▶ [ASSIGNMENT]: A word-for-word repetition of all the entries is needed.

▶ [TASK DATA]:
====================
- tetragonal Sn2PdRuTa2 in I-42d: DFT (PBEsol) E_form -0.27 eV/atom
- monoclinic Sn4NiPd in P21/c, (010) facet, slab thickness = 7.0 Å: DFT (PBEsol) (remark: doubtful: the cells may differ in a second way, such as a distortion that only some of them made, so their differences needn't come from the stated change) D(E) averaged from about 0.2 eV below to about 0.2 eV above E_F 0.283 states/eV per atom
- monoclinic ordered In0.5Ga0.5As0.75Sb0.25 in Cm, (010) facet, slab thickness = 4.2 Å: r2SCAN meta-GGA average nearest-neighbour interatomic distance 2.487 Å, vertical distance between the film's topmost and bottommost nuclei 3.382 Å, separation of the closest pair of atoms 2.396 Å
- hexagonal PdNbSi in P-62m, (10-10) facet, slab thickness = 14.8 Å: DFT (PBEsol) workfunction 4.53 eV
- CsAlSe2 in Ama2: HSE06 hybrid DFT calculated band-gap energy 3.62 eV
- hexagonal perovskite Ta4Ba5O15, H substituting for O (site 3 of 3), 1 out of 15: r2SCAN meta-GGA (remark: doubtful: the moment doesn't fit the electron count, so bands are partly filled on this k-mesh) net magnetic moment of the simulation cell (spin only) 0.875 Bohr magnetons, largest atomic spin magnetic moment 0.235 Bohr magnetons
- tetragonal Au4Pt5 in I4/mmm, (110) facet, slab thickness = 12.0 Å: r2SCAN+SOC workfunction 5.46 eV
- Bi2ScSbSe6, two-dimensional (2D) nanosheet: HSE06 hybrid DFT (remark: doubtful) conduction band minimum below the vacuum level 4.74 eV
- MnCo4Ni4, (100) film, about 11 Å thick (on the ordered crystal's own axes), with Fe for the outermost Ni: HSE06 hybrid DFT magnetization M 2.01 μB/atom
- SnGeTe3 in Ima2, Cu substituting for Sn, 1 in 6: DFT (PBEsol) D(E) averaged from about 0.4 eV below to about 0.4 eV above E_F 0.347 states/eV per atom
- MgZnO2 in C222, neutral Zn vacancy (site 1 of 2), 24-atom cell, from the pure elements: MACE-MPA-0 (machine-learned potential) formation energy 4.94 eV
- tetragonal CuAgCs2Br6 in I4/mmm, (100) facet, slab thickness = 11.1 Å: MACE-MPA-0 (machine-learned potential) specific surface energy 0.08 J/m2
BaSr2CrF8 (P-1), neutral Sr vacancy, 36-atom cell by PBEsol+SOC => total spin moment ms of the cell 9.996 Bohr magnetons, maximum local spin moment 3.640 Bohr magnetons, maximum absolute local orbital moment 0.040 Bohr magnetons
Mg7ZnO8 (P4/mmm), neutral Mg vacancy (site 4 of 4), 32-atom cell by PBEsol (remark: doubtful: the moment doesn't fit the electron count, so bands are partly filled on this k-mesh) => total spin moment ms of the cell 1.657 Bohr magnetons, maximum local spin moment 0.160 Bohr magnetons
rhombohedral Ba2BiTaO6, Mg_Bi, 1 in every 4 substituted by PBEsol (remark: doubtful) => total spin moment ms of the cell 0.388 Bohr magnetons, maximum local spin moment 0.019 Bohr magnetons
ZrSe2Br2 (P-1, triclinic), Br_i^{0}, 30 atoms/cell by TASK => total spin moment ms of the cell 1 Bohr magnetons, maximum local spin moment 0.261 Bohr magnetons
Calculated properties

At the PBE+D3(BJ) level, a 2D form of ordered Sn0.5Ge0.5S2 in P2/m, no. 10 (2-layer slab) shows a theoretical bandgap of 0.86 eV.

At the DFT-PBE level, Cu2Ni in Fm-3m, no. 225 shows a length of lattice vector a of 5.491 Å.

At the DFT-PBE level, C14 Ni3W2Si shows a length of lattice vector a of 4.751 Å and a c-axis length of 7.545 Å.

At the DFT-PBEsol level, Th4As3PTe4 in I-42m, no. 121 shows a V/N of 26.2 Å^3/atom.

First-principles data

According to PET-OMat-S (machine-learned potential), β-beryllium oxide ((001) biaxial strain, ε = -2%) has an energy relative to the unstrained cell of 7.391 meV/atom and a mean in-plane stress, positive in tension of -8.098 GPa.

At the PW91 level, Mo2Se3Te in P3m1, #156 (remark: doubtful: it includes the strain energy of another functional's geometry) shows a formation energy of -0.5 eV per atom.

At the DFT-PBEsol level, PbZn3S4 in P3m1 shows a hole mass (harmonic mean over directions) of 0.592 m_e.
====================
▶ [PROBLEM SOLUTION]:
- tetragonal Sn2PdRuTa2 in I-42d: DFT (PBEsol) E_form -0.27 eV/atom
- monoclinic Sn4NiPd in P21/c, (010) facet, slab thickness = 7.0 Å: DFT (PBEsol) (remark: doubtful: the cells may differ in a second way, such as a distortion that only some of them made, so their differences needn't come from the stated change) D(E) averaged from about 0.2 eV below to about 0.2 eV above E_F 0.283 states/eV per atom
- monoclinic ordered In0.5Ga0.5As0.75Sb0.25 in Cm, (010) facet, slab thickness = 4.2 Å: r2SCAN meta-GGA average nearest-neighbour interatomic distance 2.487 Å, vertical distance between the film's topmost and bottommost nuclei 3.382 Å, separation of the closest pair of atoms 2.396 Å
- hexagonal PdNbSi in P-62m, (10-10) facet, slab thickness = 14.8 Å: DFT (PBEsol) workfunction 4.53 eV
- CsAlSe2 in Ama2: HSE06 hybrid DFT calculated band-gap energy 3.62 eV
- hexagonal perovskite Ta4Ba5O15, H substituting for O (site 3 of 3), 1 out of 15: r2SCAN meta-GGA (remark: doubtful: the moment doesn't fit the electron count, so bands are partly filled on this k-mesh) net magnetic moment of the simulation cell (spin only) 0.875 Bohr magnetons, largest atomic spin magnetic moment 0.235 Bohr magnetons
- tetragonal Au4Pt5 in I4/mmm, (110) facet, slab thickness = 12.0 Å: r2SCAN+SOC workfunction 5.46 eV
- Bi2ScSbSe6, two-dimensional (2D) nanosheet: HSE06 hybrid DFT (remark: doubtful) conduction band minimum below the vacuum level 4.74 eV
- MnCo4Ni4, (100) film, about 11 Å thick (on the ordered crystal's own axes), with Fe for the outermost Ni: HSE06 hybrid DFT magnetization M 2.01 μB/atom
- SnGeTe3 in Ima2, Cu substituting for Sn, 1 in 6: DFT (PBEsol) D(E) averaged from about 0.4 eV below to about 0.4 eV above E_F 0.347 states/eV per atom
- MgZnO2 in C222, neutral Zn vacancy (site 1 of 2), 24-atom cell, from the pure elements: MACE-MPA-0 (machine-learned potential) formation energy 4.94 eV
- tetragonal CuAgCs2Br6 in I4/mmm, (100) facet, slab thickness = 11.1 Å: MACE-MPA-0 (machine-learned potential) specific surface energy 0.08 J/m2
BaSr2CrF8 (P-1), neutral Sr vacancy, 36-atom cell by PBEsol+SOC => total spin moment ms of the cell 9.996 Bohr magnetons, maximum local spin moment 3.640 Bohr magnetons, maximum absolute local orbital moment 0.040 Bohr magnetons
Mg7ZnO8 (P4/mmm), neutral Mg vacancy (site 4 of 4), 32-atom cell by PBEsol (remark: doubtful: the moment doesn't fit the electron count, so bands are partly filled on this k-mesh) => total spin moment ms of the cell 1.657 Bohr magnetons, maximum local spin moment 0.160 Bohr magnetons
rhombohedral Ba2BiTaO6, Mg_Bi, 1 in every 4 substituted by PBEsol (remark: doubtful) => total spin moment ms of the cell 0.388 Bohr magnetons, maximum local spin moment 0.019 Bohr magnetons
ZrSe2Br2 (P-1, triclinic), Br_i^{0}, 30 atoms/cell by TASK => total spin moment ms of the cell 1 Bohr magnetons, maximum local spin moment 0.261 Bohr magnetons
Calculated properties

At the PBE+D3(BJ) level, a 2D form of ordered Sn0.5Ge0.5S2 in P2/m, no. 10 (2-layer slab) shows a theoretical bandgap of 0.86 eV.

At the DFT-PBE level, Cu2Ni in Fm-3m, no. 225 shows a length of lattice vector a of 5.491 Å.

At the DFT-PBE level, C14 Ni3W2Si shows a length of lattice vector a of 4.751 Å and a c-axis length of 7.545 Å.

At the DFT-PBEsol level, Th4As3PTe4 in I-42m, no. 121 shows a V/N of 26.2 Å^3/atom.

First-principles data

According to PET-OMat-S (machine-learned potential), β-beryllium oxide ((001) biaxial strain, ε = -2%) has an energy relative to the unstrained cell of 7.391 meV/atom and a mean in-plane stress, positive in tension of -8.098 GPa.

At the PW91 level, Mo2Se3Te in P3m1, #156 (remark: doubtful: it includes the strain energy of another functional's geometry) shows a formation energy of -0.5 eV per atom.

At the DFT-PBEsol level, PbZn3S4 in P3m1 shows a hole mass (harmonic mean over directions) of 0.592 m_e.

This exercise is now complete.